In the event that after giving effect to the application or transfer of
monies from the Revenue Account on any Funding Date (or from time to time during
the related Funding Period), monies remain in the Revenue Account (due to
failure to satisfy the conditions precedent to making a Distribution or
otherwise), such monies shall continue to remain in the Revenue Account pending
application or transfer in accordance with this Section 3.1(b); provided,
however, that during any Special Rent Reserve Period, to the extent required by
Section 5.21 of each Participation Agreement, any monies that remain in the
Revenue Account shall be applied to purchase a Special Rent Reserve Account
Payment Undertaking Agreement in accordance
13
with a certificate of a Responsible Officer of AEE regarding the amount of such
Payment Undertaking Agreement and the identity of the PUA Provider.
Section 3.2 Operating Account. The Operating Account shall be funded (i)
from the Revenue Account pursuant to Section 3.1(b)(i) and (ii) pursuant to
Section 3.2(c).
(a) Except as set forth in Section 3.2(b), all amounts on deposit in
the Operating Account from time to time shall be used solely for the payment of
Operating and Maintenance Costs. On each Funding Date upon receipt of the
Funding Date Certificate referred to in Section 3.1(b)(i), or from time to time
during the related Funding Period, upon receipt of an Officer's Certificate of a
Responsible Officer of AEE, the Depositary Agent shall transfer monies from the
Operating Account to AEE or to whomsoever AEE directs for application to the
payment of Operating and Maintenance Costs.
(b) On any Rent Payment Date, to the extent any amounts remain in the
Operating Account that were not applied towards Operating and Maintenance Costs
during the relevant Rent Payment Period ending on such Rent Payment Date, such
amounts shall be applied, pursuant to an Officer's Certificate of a Responsible
Officer of AEE, in accordance with the priorities set forth in Section
3.1(b)(ii)-(ix).

━━━━━━

Using the text above on the Revenue and Operating Accounts, state the sole permitted use of amounts on deposit in the Operating Account, except as set forth in Section 3.2(b).

━━━━━━

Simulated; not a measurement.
{"formula": "Pt2SbAs", "space_group": "P3m1", "property": "Mössbauer parameters", "of": {"nucleus": "121Sb"}, "method": {"name": "r²SCAN", "program": "dft", "known_error": "In our tests its isomer shifts missed 16 measured ones by 0.5 mm/s on average, and its quadrupole couplings missed 83 measured ones of various elements, three of them Sb's, by 10% in the median."}, "notes": ["The parameters are for atoms at rest. Velocities are for the γ ray of 37.13 keV. The coupling is eQVzz, for the ground level's tabulated quadrupole moment Q of −543 mb (Stone, IAEA, INDC(NDS)-0833, 2021).", "The isomer shift is against InSb, from the density at the nucleus by a straight line that is fitted to the measured shifts of 16 sites. In our tests that line put InSb itself at +0.47 mm/s, and not at zero. How well it ranks similar crystals hasn't been tested.", "Spin–orbit coupling is left out, which can move the gradients at and beside Pt and Sb. In our tests it moved some heavy elements' by next to nothing, and Bi's in Bi₂Se₃ by over half."], "structure": {"cell": {"a": 3.961, "c": 6.316}, "sites": [["Pt", "1a", 0, 0, 0], ["Pt", "1b", "1/3", "2/3", 0.2501], ["Sb", "1c", "2/3", "1/3", 0.4361], ["As", "1c", "2/3", "1/3", 0.8672]], "relaxed_in": "r²SCAN", "starting_structure": "a calculated one from the Alexandria database"}, "values": {"sites": {"Sb": {"isomer_shift_mm_per_s": -0.69, "quadrupole_coupling_mm_per_s": -4.81, "Vzz_1e21_V_per_m2": 11.0, "asymmetry": 0, "Vzz_axis": "along c (towards a neighbouring As)"}}}, "ground_state": {"method": "r²SCAN", "program": "dft", "energy_above_hull_meV_per_atom": 95, "magnetic_order": "none"}, "notes_on_the_results": {"notes": ["By Löwdin's projections, Sb's valence shell holds 1.71 s and 3.12 p electrons, of which the p orbital along the axis of Vzz holds 0.95 electrons, and the two across it 1.08 each on average. These counts move charge from anions to cations, so they compare only between sites with like neighbours, and to about 0.03 electron. In our tests an imbalance of under 0.2 electron followed the gradient poorly. In a few test crystals an s electron was worth about −19 mm/s of shift, and a p electron +1."]}, "run_times": {"this_property": ["r²SCAN single point with electric field gradients, 2 runs (4 atoms): 11 s (5,616 k-points) and 18 s (14,112 k-points) on 16 vCPUs (AMD EPYC).", "r²SCAN single point (4 atoms, 3,087 k-points): 33 s on 4 vCPUs (AMD EPYC).", "Together these used 9.9 vCPU-minutes."]}}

energy is taken from the orbital that it empties, in the distorted cell with that orbital filled, since r²SCAN would spread it out, and moves with the valence-band top from r²SCAN to HSE06.", "At a charge of −2, it has 7 O at 2.18 to 2.45 Å, where Zr had 7 O at 2.05 to 2.27 Å. At a charge of 0, it has 7 O at 2.17 to 2.45 Å, where Zr had 7 O at 2.05 to 2.27 Å, and one O atom has moved 1.4 Å off its site, and two O have formed a bond of 1.51 Å. At a charge of +1, with one unpaired electron and 79% of the atoms' spin on two O, it has 7 O at 2.21 to 2.50 Å, where Zr had 7 O at 2.05 to 2.27 Å, and lies 0.3 Å off the site, and one O atom has moved 1.6 Å off its site, and two O have formed a bond of 1.36 Å. At a charge of −1 the defect has the localised hole. 57% of its orbital is on one O, with 16% on another O nearby. The first O's 2 bonds to Zr, of 1.99 to 2.02 Å, lengthen by 0.10 Å, and its bond to Cd, of 2.36 Å, lengthens by 0.09 Å. The O moves 0.22 Å out of the plane of those three.", "At a charge of +2 it or the atoms near it can rearrange, but the best such structure that was found misses being stable by 0.75 eV where it comes nearest: it has 6 O at 2.14 to 2.35 Å, where Zr had 7 O at 2.05 to 2.27 Å (of which 1 O is now 2.63 Å away), and one O atom has moved 1.1 Å off its site, and two O have formed a bond of 1.39 Å.", "At a charge of −1 the defect can capture an electron from the conduction-band bottom, which frees 4.02 eV. The atoms then move, by 2.1 amu^½ Å in mass-weighted distance, and give 1.01 eV to phonons, so the emission peaks at 3.02 eV. Of that relaxation, 0.28 eV is the correction for the cell's size, mostly for the ions' polarisation beyond it. The motion and its forces are only those within the cell. By the forces that set off that motion, the phonons' mean energy is 53 meV, and so the Huang–Rhys factor is 19. That makes the band 0.54 eV wide at half its height in the cold, and 0.62 eV at 300 K. The two states' 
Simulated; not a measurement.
{"formula": "CaIrSn", "space_group": "P4/nmm", "property": "Mössbauer parameters", "of": {"nucleus": "119Sn"}, "method": {"name": "r²SCAN", "program": "dft", "known_error": "In our tests its isomer shifts missed 27 measured ones by 0.12 mm/s on average, and its splittings were typically a quarter off, and too large for tin(II)."}, "notes": ["The parameters are for atoms at rest. Velocities are for the γ ray of 23.87 keV. The splitting has the sign of eQVzz, for the excited level's tabulated quadrupole moment Q of −132 mb (Stone, IAEA, INDC(NDS)-0833, 2021).", "The isomer shift is against CaSnO₃ or SnO₂, from the density at the nucleus by a straight line that is fitted to the measured shifts of 27 sites. How well it ranks similar crystals hasn't been tested.", "Spin–orbit coupling is left out, which can move the gradients at and beside Ir and Sn. In our tests it moved some heavy elements' by next to nothing, and Bi's in Bi₂Se₃ by over half."], "structure": {"origin_choice": 2, "cell": {"a": 4.421, "c": 7.093}, "sites": [["Ca", "2c", 0.25, 0.25, 0.306], ["Ir", "2a", 0.75, 0.25, 0], ["Sn", "2c", 0.25, 0.25, 0.7849]], "relaxed_in": "r²SCAN", "starting_structure": "a calculated one from the Alexandria database"}, "values": {"sites": {"Sn": {"isomer_shift_mm_per_s": 1.67, "quadrupole_splitting_mm_per_s": 0.3, "Vzz_1e21_V_per_m2": -3.67, "asymmetry": 0, "Vzz_axis": "along c"}}}, "ground_state": {"method": "r²SCAN", "program": "dft", "energy_above_hull_meV_per_atom": 27, "magnetic_order": "none"}, "notes_on_the_results": {"notes": ["By Löwdin's projections, Sn's valence shell holds 1.41 s and 3.07 p electrons, of which the p orbital along the axis of Vzz holds 1.08 electrons, and the two across it 0.99 each on average. These counts move charge from anions to cations, so they compare only between sites with like neighbours, and to about 0.03 electron. In our tests an imbalance of under 0.2 electron followed the gradient poorly. In a few test crystals an s electron was worth about +3.6 mm/s of shift, and a p electron −0.4.", "The remaining notes are on the crystal's structure and ground state.", "Another structure of this formula, one from OQMD in space group Pnma, lies 26 meV per atom below the crystal."]}, "run_times": {"this_property": ["r²SCAN single point with electric field gradients (6 atoms, 2,704 k-points): 10 s on 16 vCPUs (AMD EPYC).", "r²SCAN single point with electric field gradients (6 atoms, 1,400 k-points): 21 s on 4 vCPUs (Intel Xeon).", "r²SCAN single point (6 atoms, 640 k-points): 17 s on 4 vCPUs (Intel Xeon).", "Together these used 5.2 vCPU-minutes."]}}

━━━━━━

**Answer box:** The payment of Operating and Maintenance Costs.